The lengthy, lilting title forecasts the creativity and unconventionality of a book that seeks to revolutionize decision making by expanding the solution space to take into account that some quantitative factors change as the problem is addressed and to recognize that some solutions are arrived at by transcending the bounds of the quantitative to include psychological elements and dynamic constraints. The book seeks to develop a method and a mathematical notation that can treat real-world decision making expansively rather than reductively.

The book divides into five conceptual sections. It opens with a chapter that describes traditional models of decision making and displays their limitations that derive from their assumptions of rationality and complete knowledge of a problem, their neglect of human psychology, and their lack of inclusion of human creativity, to cite the main objections. The authors illustrate those limitations with examples, and they outline a new, dynamic paradigm. The authors present nine problems, ranging from the Cuban Missile Crisis to designing multilingual keyboards, that are not solvable through traditional, static measures. The solutions, however, are not presented until several chapters later in the book. This technique creates tension and expectation and moves the reader along through dense technical material.

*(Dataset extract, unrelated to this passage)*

Crystal, Space group, System, Method, Workfunction [eV]
VTaC(11-20) slab, "P3m1, no. 156", slab thickness = 6.0 Å, DFT-r2SCAN, 3.53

As a bridge between the opening and the rest of the book, there is a chapter on the decision-making process. It presents ten decision parameters in the context of specific problems that are nontrivial and not readily represented with traditional mathematical models. The strength of the approach is to recognize the difficulties inherent in a problem where the parameters vary as the problem presents itself. These are challenging, not routine problems, and they require a new set of approaches to do them justice.

Following the bridge chapter are four chapters (the third conceptual section) that form the substantive heart of the book. They detail the main concepts of decision making in changeable spaces, wonderful solutions, and competence set analysis and include a mathematical notation to describe the solutions. The proposed paradigm incorporates psychology and creativity, recognizes that the parameters of many real-world problems are both uncertain and dynamic, and invites restructuring of those parameters. A wonderful solution is not defined quantitatively but emotionally: it makes the decision makers relieved, relaxed, and happy. This indicates the out-of-the-box nature of the proposed paradigm.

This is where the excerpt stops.